Little was said about Atlanta becoming one of the most heavily taxed cities in the nation. Nor did the politicians suggest that if voters ratify the sales tax, the separate three-fold increase in sewer fees then before the City Council, and later approved, would be rolled back.
Franklin said she was thrilled because the 1 percent sales tax increase would generate between $70 million and $100 million each year that the five-year tax would be in effect.
The upshot, according to Franklin, was that 30 percent of the taxes would come from tourists and out-of-towners.
But some of that 30 percent burden is shifting back to Atlanta's poorer residents. Hotels and car dealerships likely will be exempted from the 1 percent sales tax increase, according to lawmakers and sources close to City Hall.
A spokeswoman for Franklin says it's premature for the mayor to comment on exemptions to the tax increase at this time.

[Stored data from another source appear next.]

Approximate values: calculated results with some random noise added.

Q: What is the approximate r2SCAN meta-GGA barrier to long-range migration in three dimensions for Ni diffusing interstitially in CdTe (1+ charge state, unpaired electrons: 1) (remark: The search reached its limit of time before it had tried every likely hop, so a lower path is likelier than usual)? A: about 0.10 eV.
We report the approximate r2SCAN meta-GGA migration energy barrier along the [0 0 1] direction for Be diffusing interstitially in polar orthorhombic HfO2 (2+ charge state) as about 1.11 eV.
The approximate r2SCAN meta-GGA result for the barrier to long-range migration in three dimensions of migration of the Ru_Au–V_Au pair in Au is 0.83 eV.
For a system consisting of Ta diffusing interstitially in polar orthorhombic HfO2 (2+ charge state, unpaired electrons: 1) (remark: r2SCAN's barrier changed by +0.33 eV from the smaller supercell to the larger, so it may not be converged in the cell's size), the approximate r2SCAN meta-GGA migration energy barrier along the [0 0 1] direction is 2.7 eV.
Q: What is the approximate r2SCAN meta-GGA barrier to long-range migration in three dimensions for vanadium diffusing interstitially in fluorite-type CaF2 (2+ charge state, unpaired electrons: 3) (remark: r2SCAN's barrier changed by -0.35 eV from the smaller supercell to the larger, so it may not be converged in the cell's size)? A: 2.16 eV.
Next is He diffusing interstitially in rhombohedral LiTaO3 (neutral charge state), where approximate r2SCAN meta-GGA puts the barrier to long-range migration in three dimensions at about 1.4 eV.
Checked the approximate HSE06 hybrid DFT barrier to long-range migration in three dimensions for Ca diffusing interstitially in Ge (2+ charge state) and got about 1.46 eV.
Approximate HSE06 hybrid DFT | Pd diffusing interstitially in orthorhombic YF3 (neutral charge state) | migration energy barrier along the [0 1 0] direction | about 0.27 eV
Turning to Ge diffusing interstitially in cuprite Cu2O (2+ charge state), the approximate r2SCAN meta-GGA barrier to long-range migration in three dimensions amounts to 0.02 eV.
For Ti diffusing interstitially in bulk 2H-MoS2 (2+ charge state, unpaired electrons: 2) (remark: r2SCAN's barrier changed by -0.16 eV from the smaller supercell to the larger, so it may not be converged in the cell's size), approximate r2SCAN meta-GGA gives the ΔEm for migration in the (0 0 1) plane as 0.9 eV.
For the barrier to long-range migration in three dimensions for migration of the Ge_C–V_C pair in diamond-cubic C (2- charge state), the approximate HSE06 hybrid DFT value is about 8.39 eV.
Q: What is the approximate HSE06 hybrid DFT migration energy barrier along the [0 0 1] direction for vanadium migration by the interstitial mechanism in Al2O3 (R-3c, corundum, charge +2, unpaired electrons: 3)? A: 3.50 eV.
If you need the barrier to long-range migration in three dimensions for O diffusing interstitially in GaSb (neutral charge state), approximate HSE06 hybrid DFT gives 1.69 eV.
The approximate r2SCAN meta-GGA data give the migration energy barrier along the [0 0 1] direction for C migration by the interstitial mechanism in Si2N2O (Cmc21, orthorhombic, charge -2) as 2.2 eV.
The approximate HSE06 hybrid DFT barrier to long-range migration in three dimensions for H diffusing interstitially in AlAs (1+ charge state) is 1.38 eV.
Property: barrier to long-range migration in three dimensions; system: Co diffusing interstitially in ordered zincblende Si0.5Ge0.5 (1+ charge state, unpaired electrons: 2); approximate HSE06 hybrid DFT value: about 0.90 eV.
Question: For Cu diffusing interstitially in bulk 2H-WS2 (1+ charge state), what is the ΔEm for migration in the (0 0 1) plane in approximate r2SCAN meta-GGA? Answer: about 0.05 eV.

Everyone else Creative Loafing contacted for this story said it was inevitable that hotels and car dealerships would be exempted.

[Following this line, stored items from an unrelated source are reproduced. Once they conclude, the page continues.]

Machine-learning estimates, not calculations

CoAl(110)/rutile-type SnO₂(101) interface; ML-r2SCAN+rVV10 (remark: this method failed a lab check: a work of adhesion's change between two substrates); W_sep 2.7 J/m^2
Sr(001)/antifluorite-type Li₂O(110) interface; ML-r2SCAN+rVV10 (remark: this method failed a lab check: a work of adhesion's change between two substrates); W_sep 0.7 J/m^2
DyH₂(111)/Ta₃Al₂C(110); ML-r2SCAN+rVV10; W_sep 2.3 J/m^2
LuIr₂(111)/Co₂FeAl(111); ML-r2SCAN+rVV10; W_sep 3.9 J/m^2
TaSi₂(0001)/Tm₂O₂S(0001); ML-r2SCAN+rVV10 (remark: this method failed a lab check: work of separation); W_sep 1.8 J/m^2
Cs(111)/Ga(001); ML-r2SCAN+rVV10; W_sep 1 J/m^2
Pt(111)/NbAs₂(001); ML-r2SCAN+rVV10; W_sep 4 J/m^2
Ag(100)/FeSi(100); ML-r2SCAN+rVV10 (remark: this method failed a lab check: work of separation); W_sep 2.4 J/m^2
Fm-3m CaO(100) on Pnma SrCO3(101); ML-r2SCAN+rVV10; W_sep 0.6 J/m^2
P-3m1 SiTe2(10-10) on Cmc21 K2Se3(110); ML-r2SCAN+rVV10 (remark: this method failed a lab check: work of separation); W_sep 0.3 J/m^2
I41md TaAs(001) on P-6m2 NbN(10-10); ML-r2SCAN+rVV10; W_sep 3.4 J/m^2
FePd(101)/IrSi(011); ML-r2SCAN+rVV10; W_sep 3.1 J/m^2
P42/nmc ZrO2(100) on Ia-3 Dy2O3(110); ML-r2SCAN+rVV10; W_sep 3.1 J/m^2
Nb₃Sn(110)/BaF₂(110); ML-r2SCAN+rVV10 (remark: this method failed a lab check: work of separation); W_sep 1.2 J/m^2
Pm-3m TiRe(110) on P-6m2 NbN(10-10); ML-r2SCAN+rVV10; W_sep 4.3 J/m^2
SrAg₅(0001)/WC(101̄0); ML-r2SCAN+rVV10; W_sep 2.6 J/m^2
NbBO₄(100)/YCuS₂(100); ML-r2SCAN+rVV10; W_sep 0.5 J/m^2
Ta(110)/ScVO₄(101); ML-r2SCAN+rVV10 (remark: this method failed a lab check: work of separation); W_sep 2.6 J/m^2
TiAlN₂(001) [rock salt (100)]/HgCdTe₂(001) [zincblende (100)]; ML-r2SCAN+rVV10 (remark: this method failed a lab check: work of separation); W_sep 1.1 J/m^2
Nb₃Au(110)/Ca₂PI(101̄4); ML-r2SCAN+rVV10 (remark: this method failed a lab check: work of separation); W_sep 1.5 J/m^2
CoPt(001)/YSi(111); ML-r2SCAN+rVV10; W_sep 3.5 J/m^2
Fm-3m Rb2SnCl6(100) on Pca21 ZrO2(100); ML-r2SCAN+rVV10; W_sep 0.3 J/m^2
Ta₂C(0001)/SrO(100); ML-r2SCAN+rVV10 (remark: this method failed a lab check: work of separation); W_sep 1 J/m^2
TaS₂(0001)/NaNO₃(0001); ML-r2SCAN+rVV10 (remark: this method failed a lab check: work of separation); W_sep 0.2 J/m^2
TiW(100) [bcc (100)]/cubic HfO₂(111); ML-r2SCAN+rVV10 (remark: this method failed a lab check: work of separation); W_sep 2.2 J/m^2
YSi(010)/Co₂Si(101); ML-r2SCAN+rVV10; W_sep 3.4 J/m^2
P63/mmc AuSn(0001) on Pm-3m ScAl3(111); ML-r2SCAN+rVV10; W_sep 2.4 J/m^2
Ni₂Si(101)/CaAgAs(101̄0); ML-r2SCAN+rVV10 (remark: this method failed a lab check: work of separation); W_sep 2.4 J/m^2
TiAl₃(101)/Na(110); ML-r2SCAN+rVV10; W_sep 1.3 J/m^2
Ta(100)/SrNiF₆(112̄0); ML-r2SCAN+rVV10 (remark: this method failed a lab check: work of separation); W_sep 5.6 J/m^2
Im-3m Ta(110) on I4/mcm Ni2B(110); ML-r2SCAN+rVV10; W_sep 5 J/m^2
BP(111)B/Tm₂O₂S(0001); ML-r2SCAN+rVV10; W_sep 1.6 J/m^2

And Johnson, R-Savannah, who's sponsoring the legislation for the tax increase, says his bill will be modeled after a similar bill that included the two exemptions.

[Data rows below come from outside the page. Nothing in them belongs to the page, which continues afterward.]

Surrogate-model predictions

{"formula": "monoclinic hafnium oxide", "sg": "P21/c", "case": "Na-on-Hf substitution paired with a W-on-Hf substitution", "xc": "ML-predicted HSE", "association energy for Fermi level at the conduction band minimum (energy released on pairing) [eV]": -0.9}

Surrogate-model predictions

compound, case, functional, result
monoclinic Ga2O3, interstitial H beside Cu substituting for Ga, estimated HSE06, binding energy for E_F pinned at the host's own trapped hole's level 0.14 eV
wurtzite GaN, one O atom in place of a host N atom next to the As-on-Ga substitution, ML-estimated HSE06, binding energy of the pair in charge state +1 0.88 eV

Estimates for ideal, clean interfaces

formula & method & remark & work of separation [J/m²] \\
\hline
HfMo$_{2}$(100) covered by HfSi(210) & estimated r2SCAN+rVV10 & - & 4.61 \\
Zr$_{3}$GeO$_{8}$(001) covered by MoGe$_{2}$(100) & estimated r2SCAN+rVV10 & this method failed a lab check: work of separation & 0.99 \\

The exemptions don't sit well with lawmakers whose constituents won't be staying at the Hilton or buying a new car anytime soon.
"If you've got working families paying the price, then they [hotels and car dealers] are going to have to pay the price," says state Sen. Vincent Fort, D-Atlanta. "It's greedy trying to sock it to the needy."
City Councilman Derrick Boazman, who represents south Atlanta, says, "I would oppose any exemption at all. What it says is big business is treated one way, and the average citizens are treated another way, and I think that's wrong. This [sewer] problem is so large that no one industry or individual created it, and we all must bear the brunt equally."
Car dealerships want the exemption so shoppers won't drive an additional few miles to buy a new car outside city limits and save hundreds of dollars on their purchase.
Hoteliers want an exemption for an even better reason. They believe that even a 1 percent increase will make Atlanta less competitive in the cutthroat world of recruiting conventions.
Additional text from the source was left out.